For a time, I hid that initial picture from view – the picture I had found among the stars, and in my mother’s whisper. I started on a new picture: a cold, analytical sketch. This picture was based upon thesis statements and comparative readings. The subject of this portrait would be built firmly upon books and articles, dissected and analyzed to avoid misstep. I wouldn’t be fooled again by beautiful simplicity, no matter how tempting. This portrait would be sketched in unforgiving, precise pencil, not crayon.

The serene beauty of Jerusalem, hushed by snow, rendered my questions null and void.

During my mid-semester break, I headed back to Israel, to Jerusalem. My head spun with questions. The canvas of my new picture had grown weary, streaked with eraser marks. I found myself growing weary. I missed the God I had resolutely left behind, as I wandered between the crowded skyscrapers of New York City.

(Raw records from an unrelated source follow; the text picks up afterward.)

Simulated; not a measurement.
{"formula": "BN", "space_group": "F-43m", "property": "the optical frequencies, with the atoms that move in each", "method": {"name": "lattice dynamics at Γ, starting from the crystal as relaxed in HSE06+D3", "program": "our DFT code", "run_in": "HSE06+D3", "as_run": ["Our DFT code calculated the vibrations at Γ by perturbation theory in HSE06+D3, for the relaxed crystal."], "in_general": "The harmonic frequencies at the zone centre of the primitive cell are calculated in the ground state's own method and magnetic order, for a metal or an insulator. They leave out the longitudinal shift, anharmonicity and the rest of the zone, so they can't show that a crystal is stable. Against 15 or more crystals' measurements, r²SCAN's and HSE06's highest frequency was typically 2 or 3% off, more if soft. Our DFT code gives the force constants, or VASP the forces on displaced atoms, from which our own scripts take them. The scripts impose the crystal's symmetry and the acoustic sum rule, and find the modes."}, "notes": ["Our DFT code calculated the vibrations at Γ by perturbation theory in HSE06+D3, for the relaxed crystal."], "values": {"lowest_optical_vibration_at_Γ_in_cm⁻¹": 1100, "highest_vibration_at_Γ_without_the_longitudinal_shift_in_cm⁻¹": 1100}, "structure": {"cell": {"a": 3.58}, "sites": [["B", "4a", 0, 0, 0], ["N", "4c", 0.25, 0.25, 0.25]], "relaxed_in": "HSE06+D3", "starting_structure": "a measured one from the Crystallography Open Database"}, "notes_on_the_results": {"notes": ["Optical vibrations at Γ in cm⁻¹: 1100 (×3). Its kinetic energy is 56% B and 44% N. In a polar crystal these are the transverse frequencies.", "Each element's frequency in cm⁻¹, if one of its atoms moved in every primitive cell, all in step, with the other atoms held, as a root mean square over sites and directions: B 826 and N 726. That leaves out the forces between an atom and its own copies, the nearest 2.5 Å away, so an atom that moved alone could be far faster. The root mean square of all the frequencies at Γ, with the three acoustic ones as zero, is 778 cm⁻¹."]}, "run_times": {"this_calculation": ["Our DFT code, HSE06+D3 DFPT Γ-point phonons with their ground state (2 atoms, 9×9×9 k-mesh): 9 s on 16 vCPUs (Intel Xeon)."]}}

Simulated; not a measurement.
{"formula": "ScAu2In", "space_group": "Fm-3m", "property": "surface energy and work function", "of": {"face": "(1 1 1)", "termination": "half a plane of In, with Au at 0.97 Å beneath it as cut"}, "method": {"name": "r²SCAN on a slab", "program": "dft", "known_error": "In our r²SCAN tests, work functions were 0.2 eV too low on average and up to 0.7 (37 faces of 16 crystals), and five elements' mean surface energies within 21% of measurement; compounds' are untested."}, "notes": ["The surface stress is rough: in our test on one face of a metal, it went from 0.8 to 1.9 N/m with the mesh and the thickness.", "The cut leaves half of one plane on each side, and a face that ends in a whole plane can have very different values.", "The cut breaks 20.3 Au–In (2.92 Å), 15.3 Au–Au (3.37 Å), 15.3 Sc–In (3.37 Å) and 10.2 Sc–Au (2.92 Å) bonds per nm², for the two new faces together.", "The slab is bare and stoichiometric. A learned potential (PET-OMat) chose its cut and starting positions, from which r²SCAN relaxed it. A reconstruction may have been missed, and no other thickness was tried.", "The values leave out spin–orbit coupling."], "values": {"surface_energy_J_per_m2": 1.07, "work_function_eV": 4.48, "tensile_surface_stress_averaged_over_directions_N_per_m": 1.8, "outer_atoms_move_out_from_slab_middle_A": {"In": -0.22}}, "structure": {"cell": {"a": 6.738}, "sites": [["Sc", "4a", 0, 0, 0], ["Au", "8c", 0.25, 0.25, 0.25], ["In", "4b", 0.5, 0.5, 0.5]], "relaxed_in": "r²SCAN", "starting_structure": "a measured one from the Crystallography Open Database", "slab": {"atoms": 32, "thickness_A": 15.6, "surface_cell": {"a": 4.76, "b": 8.25, "gamma": 90.0}}}, "ground_state": {"method": "r²SCAN", "program": "dft", "energy_above_hull_meV_per_atom": 17, "magnetic_order": "none"}, "notes_on_the_results": {"notes": ["Another cut of this face gives 1.12 J/m², as the mean of its two sides."]}, "run_times": {"this_property": ["The learned potential PET-OMat, first guess at the structure, which DFT may not use (4 atoms): 13 s on 4 vCPUs (Intel Xeon).", "The learned potential PET-OMat, screening and relaxations of candidate slabs, 3 runs (at most 112 atoms): from 31 s (1 face) to 82 s (8 faces) on 16 vCPUs, summing to 2.7 min.", "r²SCAN relaxation in a fixed cell (28 atoms, 48 k-points, cell with vacuum, 4 steps): 2.0 min on 4 vCPUs (Intel Xeon Platinum 8488C).", "r²SCAN relaxation in a fixed cell, 4 runs (cell with vacuum): from 18 s (16 atoms, 64 k-points, 5 steps) to 41 s (32 atoms, 40 k-points, 4 steps) on 16 vCPUs (AMD EPYC), summing to 1.9 min.", "r²SCAN single point, 4 runs: from 28 s (4 atoms, 2,448 k-points) to 82 s (28 atoms, 108 k-points, cell with vacuum) on 4 vCPUs (AMD EPYC), summing to 3.1 min.", "r²SCAN single point, 5 runs: from 21 s (16 atoms, 144 k-points, cell with vacuum) to 51 s (32 atoms, 84 k-points, cell with vacuum) on 16 vCPUs (AMD EPYC), summing to 2.8 min.", "Together these used 2.3 vCPU-hours.", "These runs were for 5 cuts of its faces together."]}}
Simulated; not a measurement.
{"formula": "NdGaO3", "space_group": "Pnma", "property": "the electronic and static permittivities, Born charges and optical vibrations at Γ", "method": {"name": "the dielectric response, starting from the crystal as relaxed in BLYP", "program": "our DFT code", "run_in": "BLYP", "as_run": ["Our DFT code calculated the response to a field and the vibrations at Γ by perturbation theory in BLYP, for the relaxed crystal."], "by_quantity": ["birefringence: BLYP, of the electrons alone, at long wavelengths; in size", "refractive index: BLYP, of the electrons alone, at long wavelengths"], "in_general": "Perturbation theory gives the electronic permittivity and, except in most magnets, the Born charges. Where it can't take the ground state's functional, another stands in. Harmonic vibrations give the ions' part. Against measurements, r²SCAN's electronic permittivity was typically 5% off (HSE06's 2%), at worst 31% high or 66% low, and the top frequency 3%. Across 120 crystals, r²SCAN's static permittivity was typically 4% off below 20, and 21% above. Our DFT code gives the electrons' response and force constants. A repeat uses VASP. Our own scripts take slopes where runs give only forces or Berry phases, impose symmetry and sum rules, find the modes, and apply Gonze and Lee's formulas.", "caveats": ["Our PAW files hold the 4f electrons of Nd in the core, as those of a trivalent ion, so its 4f moments and levels are left out unless a method treats that shell by name."]}, "notes": ["Our DFT code calculated the response to a field and the vibrations at Γ by perturbation theory in BLYP, for the relaxed crystal."], "values": {"electronic_permittivity": 4.84, "static_permittivity": 25.1, "refractive_index": 2.199, "birefringence": 0.037, "lowest_optical_vibration_at_Γ_in_cm⁻¹": 86, "highest_vibration_at_Γ_without_the_longitudinal_shift_in_cm⁻¹": 595, "highest_vibration_at_Γ_with_the_longitudinal_shift_in_cm⁻¹": 595}, "structure": {"cell": {"a": 5.707, "b": 7.881, "c": 5.524}, "sites": [["Nd", "4c", 0.0554, 0.25, 0.4864], ["Ga", "4a", 0, 0, 0], ["O", "4c", 0.4748, 0.25, 0.5898], ["O", "8d", 0.2043, 0.5476, 0.7068]], "relaxed_in": "BLYP", "starting_structure": "a measured one from the Crystallography Open Database"}, "notes_on_the_results": {"notes": ["Electronic permittivity ε∞, with the ions held: 4.85 along a, 4.75 along b and 4.91 along c, with a mean of 4.84. Well below the gap and above the vibrations, the mean gives a refractive index of 2.199, and the birefringence is 0.037.", "Born charges in e, as means over directions: Nd +4.01, Ga +3.44, O1 −2.49 (principal values −2.73, −2.73 and −2.01), O2 −2.48 (principal values −2.84, −2.39 and −2.22).", "Static permittivity, with the ions free and the cell held: 24.7 along a, 24.2 along b and 26.3 along c, with a mean of 25.1. Of the 20.2 that the ions add to the mean, 3.81 comes from the vibration at 249 cm⁻¹ (kinetic energy 50% Ga and 46% O), 2.69 from that at 211 cm⁻¹ (63% Ga and 27% O) and 2.30 from that at 228 cm⁻¹ (62% Ga and 38% O). The lowest vibration that adds 0.1 or more is at 105 cm⁻¹ (69% Nd and 29% Ga), and adds 0.20. The polar vibrations' mean frequency, weighted by what each adds and taken over inverse squares, is 216 cm⁻¹.", "Optical vibrations at Γ, without the longitudinal shift, run from 86 to 595 cm⁻¹, and number 57. The lowest one's kinetic energy is 85% Nd, and the highest one's 100% O. With the field that a long polar wave brings, the polar vibrations reach 570 cm⁻¹ at most, so the highest frequency is still the 595 of one that isn't polar."]}, "run_times": {"this_calculation": ["Our DFT code, BLYP DFPT Γ-point phonons, permittivity and Born charges with their ground state (20 atoms, 36 k-points, 144-point k-mesh for the field's response in a reduced basis): 99 s on 16 vCPUs (AMD EPYC)."]}}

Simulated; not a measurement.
{"formula": "Zr2CoAl3", "space_group": "P6_3/mmc", "property": "plasma frequency and Fermi velocity", "method": {"name": "r²SCAN", "program": "The DFT code and BoltzTraP2 26.3.1", "known_error": "In our tests on 28 metals, its plasma frequencies missed the measured ones by 13% in the median and were mostly too high, most of all in the magnets Fe and FeSn, at 1.7 and 2.6 times the measured."}, "notes": ["BoltzTraP2 interpolated the bands from 105 irreducible k-points. The sums over the Fermi surface are at 300 K, without spin–orbit coupling. The plasma frequency is Drude's, unscreened. All electrons are taken to have one mean free path λ, which isn't calculated. Correlations that make electrons heavier are left out.", "These are the figures of the magnetic order that is given, and can change much with that order.", "The remaining notes are on the crystal's structure and ground state.", "r²SCAN puts the magnetic metals Cr, Fe and Co too low in energy beside many of their compounds, so one that has been made can seem unstable, most of all where that element is among its competing phases.", "r²SCAN can give a metal moments that are too large, or that the real one lacks, and can choose the wrong order."], "caution": "The crystal's structure or ground state is in some doubt; see the notes after the results.", "values": {"plasma_frequency_eV": 2.77, "rms_fermi_velocity_1e5_m_per_s": 3.54, "resistivity_times_mean_free_path_1e-16_ohm_m2": 24.0, "lowest_plasma_frequency_eV": 2.56, "highest_plasma_frequency_eV": 3.14, "resistivity_times_mean_free_path_along_best_axis_1e-16_ohm_m2": 20.8, "resistivity_times_mean_free_path_along_worst_axis_1e-16_ohm_m2": 26.0, "spin_polarisation_of_current_percent": 17}, "structure": {"cell": {"a": 5.264, "c": 8.305}, "sites": [["Zr", "4f", "1/3", "2/3", 0.0623], ["Co", "2a", 0, 0, 0], ["Al", "6h", 0.834, 0.668, 0.25]], "relaxed_in": "r²SCAN", "starting_structure": "a calculated one from the Alexandria database"}, "ground_state": {"method": "r²SCAN", "program": "dft", "energy_above_hull_meV_per_atom": 3, "magnetic_order": "ferromagnetic"}, "notes_on_the_results": {"notes": ["The plasma frequency is 2.56 eV in the ab plane and 3.14 along c, with a root mean square of 2.77.", "The resistivity times λ is 26.0 × 10⁻¹⁶ Ω m² in the ab plane and 20.8 along c, with a harmonic mean of 24.0.", "The mean plasma frequency is 2.12 eV for the majority spin and 1.78 eV for the minority spin, which add in squares. In these sums the two spins have 0.18 and 0.21 states per eV and atom, with root-mean-square velocities of 4.03 and 3.07 × 10⁵ m/s. With one relaxation time, the current's spin polarisation is 17%, in favour of the majority spin.", "The remaining notes are on the crystal's structure and ground state.", "Learned potentials relaxed some other structures of this formula and put them higher, and DFT didn't calculate them, so one may still be lower."]}, "run_times": {"this_property": ["r²SCAN single point with band energies, 3 runs (12 atoms, 600 k-points, spin-polarised): from 21 s (bands at 48 k-points) to 35 s (bands at 320 k-points) on 16 vCPUs (AMD EPYC), summing to 77 s.", "BoltzTraP2, band interpolation and Boltzmann transport, 2 runs (12 atoms, 14 bands): 4 s (48 irreducible k-points) and 4 s (105 irreducible k-points) on 4 vCPUs (AMD EPYC).", "Together these used 21 vCPU-minutes."]}}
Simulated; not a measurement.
{"formula": "CaY4S4", "space_group": "C2/m", "property": "electric field gradients and quadrupole couplings", "method": {"name": "r²SCAN", "program": "dft", "known_error": "In our tests on 74 crystals, 83 quadrupole couplings of various elements lay typically 10% from the measured ones, and within 25% four times in five, though small ones can be far off."}, "notes": ["The gradients are for atoms at rest. Vzz is the tensor's principal value of largest size. A coupling is the size of eQVzz/h, for the isotope's tabulated quadrupole moment Q (Stone, IAEA, INDC(NDS)-0833, 2021). A site's number counts its element's sites in the structure's order."], "caution": "Some of these results are doubtful; see the notes after them.", "structure": {"cell": {"a": 12.992, "b": 3.893, "c": 9.551, "beta": 120.29}, "sites": [["Ca", "2a", 0, 0, 0], ["Y", "4i", 0.1962, 0, 0.7871], ["Y", "4i", 0.4002, 0, 0.6017], ["S", "4i", 0.1993, 0, 0.3025], ["S", "4i", 0.3954, 0, 0.0967]], "relaxed_in": "r²SCAN", "starting_structure": "a calculated one from the Alexandria database"}, "values": {"sites": {"Ca": {"Vzz_1e21_V_per_m2": -0.52, "asymmetry": 0.16, "isotope": "43Ca", "quadrupole_coupling_size_MHz": 0.514, "highest_NQR_line_MHz": 0.11}, "Y1": {"Vzz_1e21_V_per_m2": 2.02, "asymmetry": 0.22}, "Y2": {"Vzz_1e21_V_per_m2": 1.74, "asymmetry": 0.12}, "S1": {"Vzz_1e21_V_per_m2": -0.79, "asymmetry": 0.31, "Vzz_axis": "towards a neighbouring Ca", "isotope": "33S", "quadrupole_coupling_size_MHz": 1.33, "highest_NQR_line_MHz": 0.676}, "S2": {"Vzz_1e21_V_per_m2": 0.71, "asymmetry": 0.34, "Vzz_axis": "at 32° to its shortest bond (to Y)", "isotope": "33S", "quadrupole_coupling_size_MHz": 1.18, "highest_NQR_line_MHz": 0.604}}}, "ground_state": {"method": "r²SCAN", "program": "dft", "energy_above_hull_meV_per_atom": 38, "magnetic_order": "none"}, "notes_on_the_results": {"notes": ["By Löwdin's projections, S1's p orbital along the axis of Vzz holds 1.58 electrons, and the two across it 1.56 each on average; S2's p orbital along the axis of Vzz holds 1.58 electrons, and the two across it 1.60 each on average. These counts move charge from anions to cations, so they compare only between sites with like neighbours, and to about 0.03 electron. In our tests an imbalance of under 0.2 electron followed the gradient poorly.", "At Ca, Y1 and Y2, a coarser mesh of k-points may change the gradient by up to a quarter, or by 0.04 × 10²¹ V/m² where it is small."]}, "run_times": {"this_property": ["r²SCAN single point with electric field gradients, 2 runs (9 atoms): 14 s (960 k-points) and 21 s (2,100 k-points) on 16 vCPUs (AMD EPYC).", "r²SCAN single point (9 atoms, 432 k-points): 10 s on 16 vCPUs (AMD EPYC).", "Together these used 12 vCPU-minutes."]}}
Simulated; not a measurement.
{"formula": "BaLa2Ti3O10", "space_group": "Cmcm", "property": "elastic stiffness", "method": {"name": "r²SCAN, from the stresses under strains of about 1% with the atoms relaxed, at 0 K", "program": "dft", "known_error": "In our tests of r²SCAN on semiconductors and insulators without moments, the bulk modulus was typically 6% from the measured one (167 crystals), and the shear modulus 4%, mostly too high (57)."}, "notes": ["The constants are the independent ones, in Voigt's notation, with x along a and y in the plane of a and b.", "The first three moduli are a polycrystal's, as Hill's means of Reuss's and Voigt's bounds, and they give the sound speeds and the Debye temperature. The hydrostatic bulk modulus is a single crystal's, in the limit of zero pressure. The minimum conductivity is Cahill's estimate of what vibrations alone would carry in the same solid fully disordered, at high temperature, and isn't the crystal's.", "An elastically stable crystal can still have unstable vibrations.", "The remaining notes are on the crystal's structure and ground state.", "The gap in r²SCAN is typically 20 to 30% too narrow, by our tests."], "structure": {"cell": {"a": 3.914, "b": 28.37, "c": 7.679}, "sites": [["Ba", "4c", 0, 0.2589, 0.25], ["La", "4c", 0, 0.4266, 0.25], ["La", "4c", 0, 0.579, 0.25], ["Ti", "4a", 0, 0, 0], ["Ti", "8f", 0, 0.1473, 0.5039], ["O", "4b", 0, 0.5, 0], ["O", "4c", 0, 0.1456, 0.25], ["O", "4c", 0, 0.875, 0.25], ["O", "4c", 0, 0.9865, 0.25], ["O", "8f", 0, 0.0669, 0.0424], ["O", "8f", 0, 0.2081, 0.5433], ["O", "8f", 0, 0.367, 0.0064]], "relaxed_in": "r²SCAN", "starting_structure": "a calculated one from the Materials Project"}, "values": {"bulk_modulus_GPa": 139, "shear_modulus_GPa": 69.7, "young_modulus_GPa": 179, "poisson_ratio": 0.28, "elastically_stable": true, "elastic_constants_GPa": {"C11": 277, "C12": 102, "C13": 93.7, "C22": 149, "C23": 96.7, "C33": 300, "C44": 78.7, "C55": 96.8, "C66": 50.5}, "density_g_per_cm3": 5.6, "hydrostatic_bulk_modulus_GPa": 132, "bulk_modulus_bounds_GPa": [132, 146], "shear_modulus_bounds_GPa": [65.2, 74.1], "universal_anisotropy_index": 0.79, "bulk_over_shear_modulus": 1.99, "young_moduli_along_x_y_z_GPa": [204, 97.3, 234], "linear_compressibilities_along_x_y_z_per_TPa": [1.36, 4.92, 1.32], "longitudinal_sound_speed_km_per_s": 6.43, "transverse_sound_speed_km_per_s": 3.53, "mean_sound_speed_km_per_s": 3.93, "debye_temperature_K": 494, "minimum_lattice_thermal_conductivity_W_per_m_K": 1.3}, "ground_state": {"method": "r²SCAN", "program": "dft", "energy_above_hull_meV_per_atom": 0, "magnetic_order": "none"}, "notes_on_the_results": {"notes": ["The remaining notes are on the crystal's structure and ground state.", "The crystal's relaxation began in space group Cmc2_1 with 32 atoms in the primitive cell, and ended within 0.03 Å of the higher symmetry of space group Cmcm."]}, "run_times": {"this_property": ["r²SCAN relaxation in a fixed cell for the elastic constants, 7 runs (32 atoms, 60 k-points): from 19 s (1 step) to 81 s (6 steps) on 16 vCPUs (AMD EPYC), summing to 7.2 min."]}}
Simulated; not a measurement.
{"formula": "Al2Si4O11", "space_group": "P-1", "property": "vacancy", "of": {"defect": "O vacancy", "site": ["O", "1a", 0, 0, 0], "charge": 0}, "method": {"name": "r²SCAN+rVV10 supercell, relaxed in a fixed cell", "program": "dft", "known_error": "In 25 pure metals the vacancy's energy was 0.3 eV from the measured one on average and up to 1.1 eV off, and O's in twelve oxides 0.8 eV and up to 1.9; no alloy or metallic compound was checked, and of magnetic compounds only two oxides, whose O vacancies were 0.3 and 0.9 eV too high."}, "notes": ["It is in a supercell of 68 atoms that repeats every 10.4 Å.", "In the compound the chemical potential of O is at most its element's, and wherever it is lower, the vacancy costs less by as much.", "Only the neutral defect was calculated, though in a crystal with a gap a charged one may cost less.", "An element's sites are numbered in the order in which the structure lists them.", "The remaining notes are on the crystal's structure and ground state.", "The gap in r²SCAN+rVV10 is typically 20 to 30% too narrow, by our tests."], "values": {"formation_energy_with_its_atom_put_in_its_element_eV": 5.92, "the_same_with_no_atom_moved_eV": 6.69, "element_as": "O₂ molecules", "change_of_net_moment_muB": 0.0}, "structure": {"cell": {"a": 5.182, "b": 5.189, "c": 9.364, "alpha": 85.86, "beta": 79.27, "gamma": 61.36}, "sites": [["Al", "2i", 0.1879, 0.1873, -0.0002], ["Si", "2i", 0.2324, 0.5103, 0.7021], ["Si", "2i", 0.4129, 0.137, 0.2993], ["O", "1a", 0, 0, 0], ["O", "2i", 0.0613, 0.2812, 0.3687], ["O", "2i", 0.1163, 0.4895, 0.8749], ["O", "2i", 0.3998, 0.1813, 0.6319], ["O", "2i", 0.461, 0.6432, 0.6755], ["O", "2i", 0.449, 0.0757, 0.1259]], "relaxed_in": "r²SCAN+rVV10", "starting_structure": "a measured one from the Crystallography Open Database"}, "ground_state": {"method": "r²SCAN+rVV10", "program": "dft", "energy_above_hull_meV_per_atom": 56, "magnetic_order": "none"}, "notes_on_the_results": {"notes": ["Of the sites that DFT relaxed, the cheapest is O1.", "Relaxing moves the nearest atoms: 2 Al by 0.30 Å inwards on average. The only distance that shortens by 0.4 Å or more, to under 3.6 Å, is Al–Al, from 3.35 to 2.75 Å.", "The crystal's gap in r²SCAN+rVV10 is 4.84 eV, and the vacancy leaves 2.0 electrons in it, about 1.0 eV above the valence band.", "A learned potential (PET-OMat) gave DFT its first guesses, and found no other low minimum by pushing the atoms around this vacancy. Also relaxed: O2, 0.15 eV higher (its largest move is O's 0.35 Å and its shortest new contact is Si–Si at 2.54 Å); O5, 0.17 eV higher (its largest move is O's 0.34 Å and its shortest new contact is Si–Si at 2.59 Å); O4, 0.19 eV higher (its largest move is O's 0.28 Å and its shortest new contact is Si–Si at 2.55 Å); O3, 0.58 eV higher; O6, 0.62 eV higher."]}, "run_times": {"this_property": ["The learned potential PET-OMat, relaxations of a supercell with a vacancy (67 atoms, 6 defect positions): 3.5 min on 16 vCPUs (AMD EPYC).", "r²SCAN+rVV10 relaxation in a fixed cell, 5 runs (67 atoms, 8 k-points): from 4 s (5 steps) to 5 s (10 steps) on one H100 GPU, summing to 21 s.", "r²SCAN+rVV10 relaxation in a fixed cell, 6 runs (8 k-points): from 14 s (67 atoms, 6 steps) to 30 s (67 atoms, 7 steps) on 16 vCPUs, summing to 2.2 min.", "r²SCAN+rVV10 single point, 20 runs: from 6 s (17 atoms, 32 k-points) to 3.5 min (67 atoms, 8 k-points, spin-polarised) on 4 vCPUs, summing to 19 min.", "r²SCAN+rVV10 single point, 6 runs (67 atoms): from 3 s to 4 s (both of those: 3×3×3 k-mesh) on one H100 GPU, summing to 21 s.", "r²SCAN+rVV10 single point, 4 runs (67 atoms, 8 k-points): from 10 s to 28 s on 16 vCPUs, summing to 64 s.", "Together these used 3.1 vCPU-hours and 42 s of an H100.", "Its runs, timed or not, include those on the perfect crystal, but not any shared ones behind its element's energy."]}}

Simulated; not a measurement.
{"formula": "SnS2", "space_group": "R-3m", "property": "electric field gradients and quadrupole couplings", "method": {"name": "r²SCAN+rVV10", "program": "dft", "known_error": "In our tests on 74 crystals, 83 quadrupole couplings of various elements lay typically 10% from the measured ones, and within 25% four times in five, though small ones can be far off."}, "notes": ["The gradients are for atoms at rest. Vzz is the tensor's principal value of largest size. A coupling is the size of eQVzz/h, for the isotope's tabulated quadrupole moment Q (Stone, IAEA, INDC(NDS)-0833, 2021). A site's number counts its element's sites in the structure's order.", "Spin–orbit coupling is left out, which can move the gradients at and beside Sn. In our tests it moved some heavy elements' by next to nothing, and Bi's in Bi₂Se₃ by over half.", "The remaining notes are on the crystal's structure and ground state.", "A crystal with this formula and space group has been made, but this one began from another, predicted structure, and needn't have the same arrangement of atoms.", "The gap in r²SCAN+rVV10 is typically 20 to 30% too narrow, by our tests."], "structure": {"cell": {"a": 3.661, "c": 35.928}, "sites": [["Sn", "6c", 0, 0, 0.0829], ["S", "6c", 0, 0, 0.2097], ["S", "6c", 0, 0, 0.3755]], "relaxed_in": "r²SCAN+rVV10", "starting_structure": "a calculated one from the Open Quantum Materials Database"}, "values": {"sites": {"Sn": {"Vzz_1e21_V_per_m2": 1.05, "asymmetry": 0.0}, "S1": {"Vzz_1e21_V_per_m2": -5.1, "asymmetry": 0.0, "Vzz_axis": "along c", "isotope": "33S", "quadrupole_coupling_size_MHz": 8.55, "highest_NQR_line_MHz": 4.28}, "S2": {"Vzz_1e21_V_per_m2": -4.97, "asymmetry": 0.0, "Vzz_axis": "along c", "isotope": "33S", "quadrupole_coupling_size_MHz": 8.35, "highest_NQR_line_MHz": 4.17}}}, "ground_state": {"method": "r²SCAN+rVV10", "program": "dft", "energy_above_hull_meV_per_atom": 0, "magnetic_order": "none"}, "notes_on_the_results": {"notes": ["By Löwdin's projections, S1's p orbital along the axis of Vzz holds 1.63 electrons, and the two across it 1.46 each on average; S2's p orbital along the axis of Vzz holds 1.63 electrons, and the two across it 1.46 each on average. These counts move charge from anions to cations, so they compare only between sites with like neighbours, and to about 0.03 electron. In our tests an imbalance of under 0.2 electron followed the gradient poorly."]}, "run_times": {"this_property": ["r²SCAN+rVV10 single point with electric field gradients (6 atoms, 338 k-points): 7 s on 4 vCPUs (AMD EPYC).", "r²SCAN+rVV10 single point (6 atoms, 338 k-points): 12 s on 4 vCPUs (AMD EPYC).", "Together these used 76 vCPU-seconds."]}}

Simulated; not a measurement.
{"formula": "NaSr4B3N6", "space_group": "Im-3m", "property": "elastic stiffness", "method": {"name": "r²SCAN, from the stresses under strains of about 1% with the atoms relaxed, at 0 K", "program": "dft", "known_error": "In our tests of r²SCAN on semiconductors and insulators without moments, the bulk modulus was typically 6% from the measured one (167 crystals), and the shear modulus 4%, mostly too high (57)."}, "notes": ["The constants are the independent ones, in Voigt's notation.", "The first three moduli are a polycrystal's, as Hill's means of Reuss's and Voigt's bounds, and they give the sound speeds and the Debye temperature. The hydrostatic bulk modulus is a single crystal's, in the limit of zero pressure. The minimum conductivity is Cahill's estimate of what vibrations alone would carry in the same solid fully disordered, at high temperature, and isn't the crystal's.", "An elastically stable crystal can still have unstable vibrations.", "The remaining notes are on the crystal's structure and ground state.", "The gap in r²SCAN is typically 20 to 30% too narrow, by our tests."], "structure": {"cell": {"a": 7.536}, "sites": [["Na", "2a", 0, 0, 0], ["Sr", "8c", 0.25, 0.25, 0.25], ["B", "6b", 0, 0.5, 0.5], ["N", "12e", 0.3222, 0, 0]], "relaxed_in": "r²SCAN", "starting_structure": "a measured one from the Crystallography Open Database"}, "values": {"bulk_modulus_GPa": 79.1, "shear_modulus_GPa": 44.0, "young_modulus_GPa": 111, "poisson_ratio": 0.27, "elastically_stable": true, "elastic_constants_GPa": {"C11": 160, "C12": 38.9, "C44": 35.5}, "density_g_per_cm3": 3.8, "hydrostatic_bulk_modulus_GPa": 79.1, "bulk_modulus_bounds_GPa": [79.1, 79.1], "shear_modulus_bounds_GPa": [42.6, 45.4], "universal_anisotropy_index": 0.34, "bulk_over_shear_modulus": 1.8, "young_moduli_along_x_y_z_GPa": [144, 144, 144], "linear_compressibilities_along_x_y_z_per_TPa": [4.21, 4.21, 4.21], "longitudinal_sound_speed_km_per_s": 6.02, "transverse_sound_speed_km_per_s": 3.4, "mean_sound_speed_km_per_s": 3.78, "debye_temperature_K": 454, "minimum_lattice_thermal_conductivity_W_per_m_K": 1.2}, "measured": ["Measured: density 3.754 g/cm³ (cubic, calculated from X-ray cell)."], "ground_state": {"method": "r²SCAN", "program": "dft", "energy_above_hull_meV_per_atom": 0, "magnetic_order": "none"}, "run_times": {"this_property": ["r²SCAN relaxation in a fixed cell for the elastic constants, 2 runs (14 atoms, 5×5×5 k-mesh, 4 steps): 10 to 11 s each on 16 vCPUs (AMD EPYC)."]}}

The gap between my skeptical and emotional self did not close consciously. The serene, modest beauty of Jerusalem, hushed by rare snow, didn’t intellectually combat my neatly contested list of questions. Rather, she rendered them null and void. Like a mother, answering a tired child’s long list of bereavements with an embrace, rather than answers. The child is left hiccupping, still indignant perhaps, but with no breath left for complaints.

Watching the sunlight glint off the white, the questions that had built up, like a wall of stone, crumbled, as if by the sounding call of Joshua’s shofar, walls of Jericho sinking into the ground. The defenses, built up like a small army, melted like a child’s breath on a frosty pane. I stood at the Western Wall and cried to a God I had never lost. It was the same God who had inspired my childish fervor and creativity. The same God who winked at me from behind evergreen trees of childhood memories. The same God I trusted while sitting, cross-legged, atop Jerusalem’s blossoming hills. 

I still have questions. I don’t regret asking, nor will I cease to do so. I am a more sophisticated thinker for the journey. The greatest Jewish thinkers of all time, after all, never desisted from intellectual inquiry.

But during my stay in Jerusalem, I realized my quest for answers does not preclude a simple, emotional acceptance of God’s presence in the world. I realized simplicity and truth never were at odds. There will always be questions, debates, and philosophical contentions enough for any willing skeptic. But they fall, like matchsticks in the wind, in those rare, privileged moments when we face a portrait so beautiful, we cannot explain.